Apache Ignite C++

The apacheignite-cpp Developer Hub

Welcome to the apacheignite-cpp developer hub. You'll find comprehensive guides and documentation to help you start working with apacheignite-cpp as quickly as possible, as well as support if you get stuck. Let's jump right in!

Get Started    

Distributed DML

Overview

Apache Ignite C++ SQL Grid not only allows selecting data from the Data Grid, using SQL ANSI-99 syntax, it makes it possible to modify that data with well-known DML statements like INSERT, UPDATE, or DELETE. By taking advantage of this ability, you can work with Apache Ignite In-Memory Data Fabric as with an in-memory distributed database fully relying on its SQL capabilities.

SQL ANSI-99 Compliance

DML queries, as well as all the SELECT queries, are SQL ANSI-99 compliant.

Ignite stores all the data in memory in form of key-value pairs and hence all the DML related operations are converted into corresponding cache key-value based commands like Cache.Put(...) or Cache.Invoke(...). Let's take a deep look at how the DML statements are implemented in Ignite.

DML API

In general, all the DML statements can be divided into two groups - Those that add new entries into a cache (INSERT and MERGE), and those that modify the existing data (UPDATE and DELETE).

To execute DML statements in C++ code, you should use the same Ignite API that is used for SELECT queries - SqlFieldsQuery API. This API is used by DML operations the same way it is used by read-only queries, where SqlFieldsQuery returns QueryFieldsCursor. The only difference is that as a result of a DML statement execution, QueryFieldsCursor contains a single-item QueryFieldsRow of int64_t type that signifies the number of cache items that were affected by the DML statement, whereas as a result of a SELECT statement, QueryFieldsCursor will contain a list of items retrieved from the cache.

Basic Configuration

DML does not require additional configuration on top of SQL Queries configuration.

In addition to all the fields defined with QueryEntity, there will be two special predefined fields _key and _val for every object type registered in SQL Grid. These predefined fields provide reference to key-value entries stored in a cache and can be used directly inside of DML statements.

// Preparing cache configuration.
IgniteConfiguration cfg;
Ignite grid = Ignition::Start(cfg);

// Starting the cache.
Cache<int32_t, Person> cache = grid.GetOrCreateCache<int32_t, Person>("myCache");

// Inserting a new key-value pair referring to prefedined `_key` and `_value`
// fields for Person type.
SqlFieldsQuery qry("INSERT INTO Person(_key, _val) VALUES(?, ?)");

qry.AddArgument(1);
qry.AddArgument(Person("John", "Smith"));

// Performing query.
cache.Query(qry);

If you prefer to work with concrete fields rather than the whole object value, you can execute a query like the one shown below:

Cache<int32_t, Person> cache = grid.GetOrCreateCache<int32_t, Person>("myCache");

SqlFieldsQuery qry("INSERT INTO Person(_key, firstName, lastName) VALUES(?, ?, ?)");

qry.AddArgument(1);
qry.AddArgument("John");
qry.AddArgument("Smith");

// Performing query.
cache.Query(qry);

Note that the DML engine will be able to recreate a Person object from firstName and lastName, and put it into the cache but those fields have to be defined using QueryEntity as described above.

Problem 1 –
According to the Apache Ignite C++ page, what does the single-item QueryFieldsRow of int64_t type signify after a DML statement has been executed?
Problem 2 –
Please check each statement against the Apache Ignite C++ page and reply yes if it agrees or no if it does not, quoting the deciding words exactly.
(a) MERGE belongs to the group of statements that add new entries into a cache.
(b) DML needs extra configuration beyond the SQL Queries configuration.
(c) The predefined fields _key and _val can be used directly inside DML statements.

Data section –

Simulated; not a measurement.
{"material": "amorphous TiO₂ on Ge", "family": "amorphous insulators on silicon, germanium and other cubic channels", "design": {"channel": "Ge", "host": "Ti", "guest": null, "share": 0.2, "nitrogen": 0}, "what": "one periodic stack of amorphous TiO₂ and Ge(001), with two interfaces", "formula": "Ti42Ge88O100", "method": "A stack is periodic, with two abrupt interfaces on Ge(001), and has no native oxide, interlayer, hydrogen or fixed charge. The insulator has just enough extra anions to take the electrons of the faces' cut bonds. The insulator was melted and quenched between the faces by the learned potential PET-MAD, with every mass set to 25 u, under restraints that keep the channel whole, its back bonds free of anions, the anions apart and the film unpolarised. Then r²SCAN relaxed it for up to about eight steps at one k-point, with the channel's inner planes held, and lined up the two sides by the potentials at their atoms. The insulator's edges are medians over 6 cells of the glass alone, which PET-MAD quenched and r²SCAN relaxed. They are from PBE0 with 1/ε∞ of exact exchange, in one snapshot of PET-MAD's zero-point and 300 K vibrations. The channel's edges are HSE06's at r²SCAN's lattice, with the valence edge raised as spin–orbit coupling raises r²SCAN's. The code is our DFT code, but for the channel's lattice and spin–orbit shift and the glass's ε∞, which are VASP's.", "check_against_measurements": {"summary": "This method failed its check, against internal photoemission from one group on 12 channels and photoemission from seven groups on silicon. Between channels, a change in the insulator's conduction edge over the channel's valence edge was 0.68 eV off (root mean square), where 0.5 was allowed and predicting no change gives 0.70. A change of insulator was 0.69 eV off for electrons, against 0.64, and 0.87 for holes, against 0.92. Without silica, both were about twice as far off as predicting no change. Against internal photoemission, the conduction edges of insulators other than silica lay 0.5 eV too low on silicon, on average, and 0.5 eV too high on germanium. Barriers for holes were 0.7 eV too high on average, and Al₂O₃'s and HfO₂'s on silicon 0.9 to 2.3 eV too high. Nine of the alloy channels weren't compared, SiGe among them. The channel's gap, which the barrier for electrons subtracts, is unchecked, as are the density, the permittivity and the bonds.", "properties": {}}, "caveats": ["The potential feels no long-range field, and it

Output 1 –
The number of cache items that were affected by the DML statement.

Output 2 –
(a) Yes: "Those that add new entries into a cache (INSERT and MERGE)"
(b) No: "DML does not require additional configuration on top of SQL Queries configuration."
(c) Yes: "can be used directly inside of DML statements"